During a recent vacation to Colorado, I fulfilled a lifelong dream… crossed one of those things off my shrinking bucket list.  On the day that Young Life’s Trailwest Ranch was waiting to receive hundreds of visitors from dozens of families, they invited me to speak to their army of volunteers and staff. 

I spent some time in a coffee shop in Buena Vista trying to capture my thoughts and ideas.  Typically, my heart lands on reminding people, like C.S. does above, that they have something profound and amazing about them that uniquely reflects the Creator in a way that no one else can.

Understanding that has changed the way I view every other person:

  • It is the perspective I have fought to keep with the people I have led.
  • It is the treasure I mine for in even chance encounter with strangers.
  • It is the deepest and truest understanding I have about each of my children.

Living into this idea even changed the way I tuck each of them in to bed.

We talk about the things they shouldn’t have done.

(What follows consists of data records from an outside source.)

{"formula": "Li₄CaBi₂", "sg": "R-3m", "xc": "GGA-PBEsol", "hole effective mass (harmonic mean over directions) [mₑ]": 0.168, "VRH shear modulus G [GPa]": 25.01, "modulus of elasticity (Hill average) [GPa]": 58.70, "C11 [GPa]": 73.89, "C12 [GPa]": 11.83}
{"formula": "ordered Ta₀.₇₅Nb₀.₂₅Ru", "sg": "Imm2", "xc": "DFT-LDA", "remark": "doubtful: it includes the strain energy of another functional's geometry", "formation enthalpy [eV/atom]": -0.26}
At the r²SCAN on r²SCAN+rVV10 geometries level, a C atom (in C12H33HfN4; bonded to 3 H and C; C-C 1.53 Å; one of 3 alike) of reacted Hf(NEtMe)4 (turned into C12H33HfN4 (with H from the slab, on O)) on amorphous SiO2 with 4.1 OH per nm² (coverage 0.69 per nm²) (remark: one small patch, and a learned potential made the glass; the surface is metastable, as it has a lower form; other products may be lower) shows a ground-state partial charge on C from Bader analysis of -0.01 e, a C Bader charge (core-hole state, incl. hole charge) of -1.10 e, a Bader electron gain ΔN of the adsorbate in response to core ionization (overestimates the transferred charge) of 0.06 and a range of initial-state C 1s core-level shifts among like atoms (max − min) of 0.06 eV.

According to r²SCAN+U, paramontroseite vanadium dioxide has an average frequency weighted by the V partial VDOS of 300 cm⁻¹ and an average frequency weighted by the O partial VDOS of 459 cm⁻¹.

Simulation summary

Formula; Space group; Functional; Remark; Enthalpy of formation [eV per atom]
trigonal AlSiCN; P3m1, No. 156; HSE; -; -0.9
rhombohedral CdPb4STe4; R3m, No. 160; DFT-LDA; -; -0.4
trigonal Zr3S4Te2; P3m1, No. 156; r²SCAN; doubtful: it includes the strain energy of another functional's geometry; -1.6
ZnCd3Te4; P3m1; r2SCAN+D3(BJ)-ATM; -; -0.5
tetragonal Nb-Zn compound Nb3Zn2; I4/mmm, No. 139; r²SCAN; -; 0.0
tetragonal ordered NaIn0.5Al0.5Se2; I-4, No. 82; WC; doubtful: it relaxed to a cell whose proportions differ from the given one's by over 8%; -0.9
CsCl-type SrTe; Pm-3m, No. 221; PET-MAD-S 1.6 (machine-learned potential); -; -1.8
YLuCuO2; I4mm; r²SCAN; -; -2.5
rhombohedral CsNa2YCl6 (cesium sodium yttrium chloride); R3, No. 146; HSE; -; -2.2
cubic Ca-Mg-La compound CaMgLa2; Fm-3m, No. 225; HSE; -; 0.0
CoIn4; I4/mmm; TM; doubtful: it includes the strain energy of another functional's geometry; 0.1
trigonal Ca2MgTe3 (calcium magnesium telluride); P-3m1, No. 164; PET-OMAD-S (machine-learned potential); -; -1.4
tetragonal Ca-La-Ti-Ir compound CaLaTi4Ir6; I4/mmm, No. 139; LAK; doubtful: it includes the strain energy of another functional's geometry; -0.9
RbKBr2; Fm-3m; SOGGA; -; -1.8
La5LuIn2N2; I4/mmm; HSE; -; -1.0
Li2HgSiS3Te; Cm; GGA-PBEsol; -; -0.8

Calculated properties

Within r2SCAN+rVV10, HF/MgO(100) (5.7 molecules nm⁻² adsorbed on the clean surface) (surface unit cell of 1.41 nm²) (remark: a rebuilt layer, which a real surface needn't reach; from a provisional projection) is found to have a mean F-Mg ICOHP for added fluorine bonded to 3 Mg of -1.20 eV and a mean F-Mg bond order (ICOBI) for added F bonded to 3 Mg of 0.10.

DFT results

Calculations on an O atom (bonded to 1 In, 2 Ga and 1 Zn; 2.52 Å from the defect) at interstitial H (charge +1; as a hydroxyl; nearest metals Ga at 2.4 Å, In at 2.5 Å, Ga at 2.5 Å, Zn at 2.6 Å and Ga at 2.9 Å) in amorphous mixed oxide of indium, gallium and zinc in the atomic proportions 2:2:1 with DFT-r2SCAN (remark: not checked against measurements; a learned potential made the glass; without the cell's charged background, about 0.2 eV higher per unit of positive charge; with the core hole its sign may differ) yield an O 1s binding energy shift without final-state effects, relative to the O average in the defect-free film of 0.24 eV and an initial-state O 1s core-level shift (CLS) from the same atom's binding energy in the pristine structure of 0.22 eV.
With DFT-r2SCAN, we obtain for an O atom (bonded to 1 In and 3 Zn; 3.01 Å from the defect) at an O vacancy holding two H (charge +2; as one H on metal and a hydroxyl; the missing O was bonded to 3 In and 1 Ga; nearest metals In at 2.1 Å, In at 2.2 Å, Ga at 2.3 Å, In at 2.4 Å and Ga at 3.4 Å) in InGaZnO4 in the amorphous state (remark: not checked against measurements; a learned potential made the glass; without the cell's charged background, about 0.2 eV higher per unit of positive charge; with the core hole its sign may differ) an O 1s binding energy shift without final-state effects, relative to the O average in the defect-free film of 0.01 eV and an initial-state O 1s core-level shift (CLS) from the same atom's binding energy in the pristine structure of -0.01 eV.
Simulation summary

1. CoAl<sub>2</sub> intermetallic [#225]: PBEsol (remark: without LO-TO splitting) maximum zone-center phonon frequency (no LO-TO splitting) 332 cm^-1
2. ordered InAs<sub>0.25</sub>P<sub>0.25</sub>Sb<sub>0.5</sub> [#82], +1% uniaxial strain parallel to [001]: MACE-MPA-0+D3(BJ) (machine-learned potential) (remark: without LO-TO splitting) maximum zone-center phonon frequency (no LO-TO splitting) 310 cm^-1
3. K<sub>3</sub>In<sub>2</sub>Br<sub>5</sub> (potassium indium bromide) [#139], sheared by +1.12% between the [110] and [001] axes: PET-OMat-S (machine-learned potential) (remark: without LO-TO splitting) maximum zone-center phonon frequency (no LO-TO splitting) 127 cm^-1
4. Au<sub>2</sub>Ca<sub>2</sub>SeTeF<sub>2</sub> [#99]: HISS (remark: without LO-TO splitting) maximum zone-center phonon frequency (no LO-TO splitting) 293 cm^-1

DFT results

At the SevenNet-l3i5 (machine-learned potential) level, Mg4Sc3Ag (space group P4/mmm) shows an elastic constant C44 of 35.34 GPa, a Poisson's ratio (Hill average) of 0.356, a longitudinal speed of sound in a polycrystal of 4.787 km/s, a transverse speed of sound in a polycrystal of 2.263 km/s and an elastic Debye temperature of 270.8 K. At the PET-MAD-S 1.6 (machine-learned potential) level, SrAg₂S₂ (space group P-3m1, No. 164) shows an elastic constant C44 of 18.84 GPa, a Poisson's ratio (Hill average) of 0.329, a longitudinal speed of sound in a polycrystal of 3.959 km/s, a transverse speed of sound in a polycrystal of 1.997 km/s and an elastic Debye temperature of 236.4 K.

Compound; Symmetry; Functional; Result
AgZnF5; P-1; r2SCAN meta-GGA; "average Bader volume of Ag 13.9 Å3; average Bader volume of Zn 8.7 Å3; average Bader volume of F 14.3 Å3"
BaTeSe2; C222; r²SCAN+rVV10; formation energy per atom -1.1 eV per atom
Pt2AuZn5; I4/mmm; r2SCAN meta-GGA; "imaginary part of the interband dielectric function at 0.5 eV 80; imaginary part of the interband dielectric function at 0.75 eV 41; imaginary part of the interband dielectric function at 1 eV 27; imaginary part of the interband dielectric function at 1.25 eV 30; imaginary part of the interband dielectric function at 1.5 eV 18; imaginary part of the interband dielectric function at 2 eV 8.3"
Ca2Pd3AlSi4; P-4m2; r2SCAN meta-GGA; density of states at the Fermi level 0.36 per eV per atom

Simulation summary

Formula	Space group	Functional	V/N [Å³ per atom]
La4RhLi3	Pmm2	r²SCAN	29.0
rhombohedral CsCN	R3m, No. 160	r²SCAN	25.4
Sc5AsS4	Immm	LDA	17.1
Mg4SnSiO8	P3m1	rigid-ion Morse (force field)	11.7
Calculated properties

## α-Pt<sub>2</sub>Si(100) surface, 3.9-Å-thick slab
GGA-PBEsol results
density of states within about 0.2 eV of the Fermi energy: 0.456 states/eV per atom

## BaNiS2 (space group P4/nmm), (001) surface, 8.8 Å film
LDA results
density of states within about 0.2 eV of the Fermi energy: 0.453 states/eV per atom

## trigonal PdNiBi<sub>2</sub>(10-10) surface (space group No. 164), 3.7-Å-thick slab
GGA-PBE results
density of states within about 0.2 eV of the Fermi energy: 1.026 states/eV per atom

## LaNiSi (space group I41md), (110) surface, 7.3 Å film
LDA results
density of states within about 0.2 eV of the Fermi energy: 0.682 states/eV per atom

## CuZr<sub>2</sub>, (001)-oriented film, ~11 Å thick, outermost Zr replaced by Al
optB86b-vdW results
density of states within about 0.2 eV of the Fermi energy: 0.502 states/eV per atom

## orthorhombic NiGe(100) surface, 5.4-Å-thick slab
r²SCAN results
density of states within about 0.2 eV of the Fermi energy: 0.582 states/eV per atom

## hexagonal ordered Ta<sub>0.5</sub>Nb<sub>0.5</sub>P(11-20) surface (space group No. 187), 6.6-Å-thick slab
GGA-PBE results
density of states within about 0.2 eV of the Fermi energy: 0.571 states/eV per atom

## δ-Al<sub>3</sub>Ni<sub>2</sub>(0001) surface, 14.7-Å-thick slab
WC results
density of states within about 0.2 eV of the Fermi energy: 0.261 states/eV per atom

## Ti, (11-20) film, about 7 Å thick, with Ta for the outermost Ti
GGA-PBEsol results
density of states within about 0.2 eV of the Fermi energy: 1.440 states/eV per atom

## CaZrSb2 (space group R-3m)
PBE+rVV10L results
density of states within about 0.2 eV of the Fermi energy: 0.253 states/eV per atom
mean Fermi velocity ⟨v<sub>F</sub>⟩: 5.898 10⁵ m/s

## vacancy-ordered double perovskite Rb2WCl6 (space group Fm-3m), (111) surface, 17.0 Å film
GGA-PBEsol results
density of states within about 0.2 eV of the Fermi energy: 1.204 states/eV per atom

## hexagonal TaN(10-10) surface (space group No. 194), 5.0-Å-thick slab
GGA-PBE results
density of states within about 0.2 eV of the Fermi energy: 0.546 states/eV per atom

Talk about the unique way they reflect the glory of the divine.

Remind them that what they’ve done isn’t who they are.

There is so much I now understand in raising our second three of six, that I wished I had known with the first batch.  They weren’t tucked in this way.  They were mostly told that they were loved, but that they did bad and needed to do better.  

I wish I could have focused more on the joy Emily found in playing
in the mud than the mess that it made and the nightgown it ruined.

But I’m making up for lost time.

One of the most redemptive parts of getting to speak to Trailwest on this occasion was that five of my children, a son-in-law, and my precious wife were sitting in the crowd.  When I introduced them before the talk I gave, I told everyone what is truest about all of them.  I told everyone how I knew that each of them uniquely carried the glory of their Creator.  I told them how each of them changed my life by how I encounter the divine in them.

As I scratch out these thoughts and ideas in a coffee shop, I am surrounded by a dozen or so folks, I wonder which unique and glorious aspect of the Divine they each possess.  I wonder if they know what it is.

I wonder if someone regularly reminds them.

I wonder if they see it as the truest thing about them when they look in a mirror.

  • How do you uniquely bear the image of the Divine?
  • Do you know the same about those you love and lead?
  • How much would your perception of them change if you knew?
  • How much would their lives change if you told them?